### Exercise description:
According to the source text, for how many years has the organization been hiding in plain sight?

### Source text:

This would be an unusual crowd, if there isn't a number of us that are walking through some kind of fire in our life.
Things get complicated.
You have to hire a lawyer.
Shadrach So, I think I'm kind of like Shadrach, Meshach, and Abednego.
People of faith are increasingly isolated, criticized, misunderstood.
I don't think I did anything wrong, but there's a fire going on.
The king put the children In the fiery furnace Shadrach Meshach, Abednego Heaped on the coals and red-hot brimstone [Burleigh.]
But when you walk through the fire, the flames will not set you ablaze.
In the years ahead, the followers of Jesus are gonna experience more and more of the fire.
Shadrach [outro song playing.]
[horn continues.]
[motorcycle engine revs.]
[Trump.]
It's an honor to be with so many faith leaders, members of Congress, and dignitaries from all around the world as we continue this extraordinary tradition.
Each year, this event reminds us that faith is central to American life and to liberty.
[Sharlet.]
The National Prayer Breakfast is 100% the Family's event.
An event that is meant to be this very public display of power.
I mean, to gather all those people - Tell me, who else can do that? - [applause.]
[announcer.]
The President of the United States and the First Lady.
[reporter.]
The National Prayer Breakfast: a Washington institution for Republican and Democratic presidents since Eisenhower.
[male reporter.]
President Nixon was up early to attend the National Prayer Breakfast.
[Sharlet.]
And yet, the organization describes itself as invisible.
They've been hiding in plain sight for over 80 years.

### Data:

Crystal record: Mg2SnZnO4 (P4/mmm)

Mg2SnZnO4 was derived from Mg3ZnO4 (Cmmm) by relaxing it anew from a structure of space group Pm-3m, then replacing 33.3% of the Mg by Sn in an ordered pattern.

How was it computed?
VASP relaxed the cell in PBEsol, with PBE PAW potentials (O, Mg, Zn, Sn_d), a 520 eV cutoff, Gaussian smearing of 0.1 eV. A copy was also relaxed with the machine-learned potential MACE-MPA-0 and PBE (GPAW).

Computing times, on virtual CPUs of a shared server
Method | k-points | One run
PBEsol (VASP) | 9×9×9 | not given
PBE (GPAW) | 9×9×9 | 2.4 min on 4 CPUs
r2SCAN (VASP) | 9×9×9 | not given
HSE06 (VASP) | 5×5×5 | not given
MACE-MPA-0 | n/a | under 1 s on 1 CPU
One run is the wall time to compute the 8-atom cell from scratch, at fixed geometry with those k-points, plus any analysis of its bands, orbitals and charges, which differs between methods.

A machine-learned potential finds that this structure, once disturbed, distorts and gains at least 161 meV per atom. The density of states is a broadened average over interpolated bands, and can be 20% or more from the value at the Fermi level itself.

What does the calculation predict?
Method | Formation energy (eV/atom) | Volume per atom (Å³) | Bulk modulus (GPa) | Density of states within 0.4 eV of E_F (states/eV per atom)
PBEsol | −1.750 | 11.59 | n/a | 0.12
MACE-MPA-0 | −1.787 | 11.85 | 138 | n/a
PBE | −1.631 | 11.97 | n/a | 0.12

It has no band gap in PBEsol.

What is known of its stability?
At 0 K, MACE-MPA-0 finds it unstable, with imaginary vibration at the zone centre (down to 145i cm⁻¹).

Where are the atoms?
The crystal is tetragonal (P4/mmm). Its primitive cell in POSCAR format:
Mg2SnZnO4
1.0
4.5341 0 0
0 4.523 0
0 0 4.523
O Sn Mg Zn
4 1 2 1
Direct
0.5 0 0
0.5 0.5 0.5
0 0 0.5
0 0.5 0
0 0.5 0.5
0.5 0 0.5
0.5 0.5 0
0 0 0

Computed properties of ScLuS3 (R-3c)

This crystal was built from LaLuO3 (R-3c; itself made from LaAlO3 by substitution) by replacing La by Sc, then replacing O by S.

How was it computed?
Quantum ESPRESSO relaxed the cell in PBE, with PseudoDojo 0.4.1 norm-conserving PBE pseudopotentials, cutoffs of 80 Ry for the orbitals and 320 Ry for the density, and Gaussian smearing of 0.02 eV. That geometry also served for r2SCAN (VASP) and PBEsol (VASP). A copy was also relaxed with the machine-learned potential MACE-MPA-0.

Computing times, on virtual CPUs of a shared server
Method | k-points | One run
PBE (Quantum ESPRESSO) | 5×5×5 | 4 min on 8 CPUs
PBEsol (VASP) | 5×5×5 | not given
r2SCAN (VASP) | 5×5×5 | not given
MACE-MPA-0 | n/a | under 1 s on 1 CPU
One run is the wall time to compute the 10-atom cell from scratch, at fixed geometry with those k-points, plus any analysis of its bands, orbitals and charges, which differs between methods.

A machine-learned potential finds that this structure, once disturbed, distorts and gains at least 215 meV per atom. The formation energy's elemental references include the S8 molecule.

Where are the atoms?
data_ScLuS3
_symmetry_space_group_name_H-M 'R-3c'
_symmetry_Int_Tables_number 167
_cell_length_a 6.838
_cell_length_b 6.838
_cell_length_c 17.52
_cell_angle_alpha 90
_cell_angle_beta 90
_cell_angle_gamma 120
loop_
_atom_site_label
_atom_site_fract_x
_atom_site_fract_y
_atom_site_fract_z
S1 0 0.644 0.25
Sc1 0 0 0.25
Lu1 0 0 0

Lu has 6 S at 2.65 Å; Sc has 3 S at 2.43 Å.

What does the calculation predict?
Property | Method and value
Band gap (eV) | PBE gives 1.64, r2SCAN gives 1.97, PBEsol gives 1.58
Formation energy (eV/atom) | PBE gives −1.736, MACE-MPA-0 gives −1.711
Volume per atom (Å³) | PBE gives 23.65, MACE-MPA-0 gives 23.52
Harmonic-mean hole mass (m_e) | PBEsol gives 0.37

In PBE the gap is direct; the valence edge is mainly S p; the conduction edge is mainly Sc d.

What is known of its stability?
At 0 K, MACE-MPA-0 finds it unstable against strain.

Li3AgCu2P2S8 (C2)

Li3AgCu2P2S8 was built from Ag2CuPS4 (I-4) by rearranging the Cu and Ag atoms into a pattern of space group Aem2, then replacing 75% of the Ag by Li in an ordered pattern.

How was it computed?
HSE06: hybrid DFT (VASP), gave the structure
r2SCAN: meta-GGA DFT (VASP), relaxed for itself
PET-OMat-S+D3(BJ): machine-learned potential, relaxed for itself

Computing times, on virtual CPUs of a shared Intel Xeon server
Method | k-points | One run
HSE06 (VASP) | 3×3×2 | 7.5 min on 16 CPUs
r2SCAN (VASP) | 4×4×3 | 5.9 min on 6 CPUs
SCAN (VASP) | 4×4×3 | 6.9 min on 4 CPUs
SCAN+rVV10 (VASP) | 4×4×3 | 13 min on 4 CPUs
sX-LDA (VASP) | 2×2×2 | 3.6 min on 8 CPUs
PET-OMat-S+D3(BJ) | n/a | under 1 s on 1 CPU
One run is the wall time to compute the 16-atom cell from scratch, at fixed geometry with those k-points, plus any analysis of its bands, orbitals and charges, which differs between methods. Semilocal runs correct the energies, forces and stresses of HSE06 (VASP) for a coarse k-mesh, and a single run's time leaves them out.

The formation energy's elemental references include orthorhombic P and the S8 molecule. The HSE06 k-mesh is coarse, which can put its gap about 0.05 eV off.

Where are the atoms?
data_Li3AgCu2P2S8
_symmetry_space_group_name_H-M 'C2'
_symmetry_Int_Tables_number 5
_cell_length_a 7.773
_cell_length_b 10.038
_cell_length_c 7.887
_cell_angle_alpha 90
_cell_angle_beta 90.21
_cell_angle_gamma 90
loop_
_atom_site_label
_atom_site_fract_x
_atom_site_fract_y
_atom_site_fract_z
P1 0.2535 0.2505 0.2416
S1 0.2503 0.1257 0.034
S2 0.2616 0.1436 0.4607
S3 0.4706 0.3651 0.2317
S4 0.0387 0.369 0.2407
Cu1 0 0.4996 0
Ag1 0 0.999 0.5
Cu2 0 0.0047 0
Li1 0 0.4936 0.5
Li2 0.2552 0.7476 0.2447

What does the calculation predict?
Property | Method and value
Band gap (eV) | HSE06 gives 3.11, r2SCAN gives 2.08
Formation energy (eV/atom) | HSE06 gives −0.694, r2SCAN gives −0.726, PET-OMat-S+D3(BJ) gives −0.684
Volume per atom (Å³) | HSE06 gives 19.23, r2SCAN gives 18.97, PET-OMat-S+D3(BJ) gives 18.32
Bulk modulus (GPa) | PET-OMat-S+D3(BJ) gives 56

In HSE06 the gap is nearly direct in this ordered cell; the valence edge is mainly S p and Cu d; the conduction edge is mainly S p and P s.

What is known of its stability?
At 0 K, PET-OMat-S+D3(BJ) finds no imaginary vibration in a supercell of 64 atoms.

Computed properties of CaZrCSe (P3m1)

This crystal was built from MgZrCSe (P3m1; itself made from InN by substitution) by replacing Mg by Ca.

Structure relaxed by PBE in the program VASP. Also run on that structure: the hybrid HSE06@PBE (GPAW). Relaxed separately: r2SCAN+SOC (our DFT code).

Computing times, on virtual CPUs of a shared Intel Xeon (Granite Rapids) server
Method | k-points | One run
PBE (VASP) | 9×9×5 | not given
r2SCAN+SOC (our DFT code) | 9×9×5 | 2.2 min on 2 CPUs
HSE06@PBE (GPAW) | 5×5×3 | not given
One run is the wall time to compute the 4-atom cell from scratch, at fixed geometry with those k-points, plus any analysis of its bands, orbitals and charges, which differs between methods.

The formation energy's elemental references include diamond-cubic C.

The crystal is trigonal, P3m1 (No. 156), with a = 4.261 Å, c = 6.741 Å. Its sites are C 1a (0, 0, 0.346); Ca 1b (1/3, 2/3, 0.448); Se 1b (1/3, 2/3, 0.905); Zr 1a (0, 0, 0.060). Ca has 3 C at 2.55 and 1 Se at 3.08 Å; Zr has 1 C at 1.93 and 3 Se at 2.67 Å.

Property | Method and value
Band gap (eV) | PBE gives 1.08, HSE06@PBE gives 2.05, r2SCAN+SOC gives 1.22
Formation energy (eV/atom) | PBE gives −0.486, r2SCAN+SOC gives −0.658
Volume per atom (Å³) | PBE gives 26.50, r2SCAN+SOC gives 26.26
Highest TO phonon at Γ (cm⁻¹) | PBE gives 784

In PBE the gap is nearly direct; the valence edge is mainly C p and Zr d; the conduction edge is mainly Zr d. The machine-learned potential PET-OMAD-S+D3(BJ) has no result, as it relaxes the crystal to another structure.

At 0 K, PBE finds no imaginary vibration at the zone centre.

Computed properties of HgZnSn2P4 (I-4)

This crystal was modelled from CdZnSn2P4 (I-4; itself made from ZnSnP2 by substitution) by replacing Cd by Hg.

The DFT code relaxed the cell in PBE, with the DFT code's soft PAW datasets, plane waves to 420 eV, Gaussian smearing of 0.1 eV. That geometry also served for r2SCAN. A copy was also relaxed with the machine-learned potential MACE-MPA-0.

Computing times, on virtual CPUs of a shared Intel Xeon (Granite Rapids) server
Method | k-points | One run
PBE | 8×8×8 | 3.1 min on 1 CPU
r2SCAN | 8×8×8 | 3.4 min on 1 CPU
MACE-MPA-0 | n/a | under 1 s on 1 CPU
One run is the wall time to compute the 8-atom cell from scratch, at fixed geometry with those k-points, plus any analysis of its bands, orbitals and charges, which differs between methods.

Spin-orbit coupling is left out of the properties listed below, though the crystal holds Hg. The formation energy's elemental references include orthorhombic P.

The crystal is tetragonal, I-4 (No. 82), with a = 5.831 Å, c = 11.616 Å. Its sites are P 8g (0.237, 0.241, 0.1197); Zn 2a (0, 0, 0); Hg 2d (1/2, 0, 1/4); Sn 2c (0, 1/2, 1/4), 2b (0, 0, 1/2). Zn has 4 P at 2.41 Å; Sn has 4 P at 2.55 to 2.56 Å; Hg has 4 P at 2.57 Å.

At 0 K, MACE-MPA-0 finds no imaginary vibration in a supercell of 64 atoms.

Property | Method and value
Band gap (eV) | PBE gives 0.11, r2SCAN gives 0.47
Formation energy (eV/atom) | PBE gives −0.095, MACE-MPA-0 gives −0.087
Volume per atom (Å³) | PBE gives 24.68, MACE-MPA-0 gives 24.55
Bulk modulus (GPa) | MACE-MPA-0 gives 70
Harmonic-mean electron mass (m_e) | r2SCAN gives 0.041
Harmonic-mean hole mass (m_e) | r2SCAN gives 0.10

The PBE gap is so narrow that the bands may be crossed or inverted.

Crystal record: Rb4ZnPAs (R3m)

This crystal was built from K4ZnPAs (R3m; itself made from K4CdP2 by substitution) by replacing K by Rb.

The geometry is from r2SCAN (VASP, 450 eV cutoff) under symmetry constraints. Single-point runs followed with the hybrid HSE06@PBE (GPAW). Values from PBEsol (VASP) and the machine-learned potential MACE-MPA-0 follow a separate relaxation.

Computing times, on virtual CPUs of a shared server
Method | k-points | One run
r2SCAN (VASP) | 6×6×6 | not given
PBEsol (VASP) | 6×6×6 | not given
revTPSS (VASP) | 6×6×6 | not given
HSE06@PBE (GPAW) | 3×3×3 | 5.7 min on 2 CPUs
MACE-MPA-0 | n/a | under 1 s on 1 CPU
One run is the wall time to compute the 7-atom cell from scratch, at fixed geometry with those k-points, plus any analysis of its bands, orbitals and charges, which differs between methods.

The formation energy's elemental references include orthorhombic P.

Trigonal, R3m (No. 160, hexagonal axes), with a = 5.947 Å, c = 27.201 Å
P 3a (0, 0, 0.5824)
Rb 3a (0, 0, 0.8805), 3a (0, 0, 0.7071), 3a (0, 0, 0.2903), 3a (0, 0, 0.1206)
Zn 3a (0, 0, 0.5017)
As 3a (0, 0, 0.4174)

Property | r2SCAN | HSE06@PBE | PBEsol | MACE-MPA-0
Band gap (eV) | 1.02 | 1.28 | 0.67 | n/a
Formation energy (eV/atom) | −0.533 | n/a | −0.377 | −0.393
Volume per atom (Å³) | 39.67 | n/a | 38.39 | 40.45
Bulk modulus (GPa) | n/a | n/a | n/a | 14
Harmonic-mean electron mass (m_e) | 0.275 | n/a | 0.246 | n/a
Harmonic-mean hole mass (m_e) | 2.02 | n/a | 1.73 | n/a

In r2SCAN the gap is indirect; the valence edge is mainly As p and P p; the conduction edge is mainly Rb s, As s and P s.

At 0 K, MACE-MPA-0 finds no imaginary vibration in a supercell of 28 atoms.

### Written reply:
Over 80 years.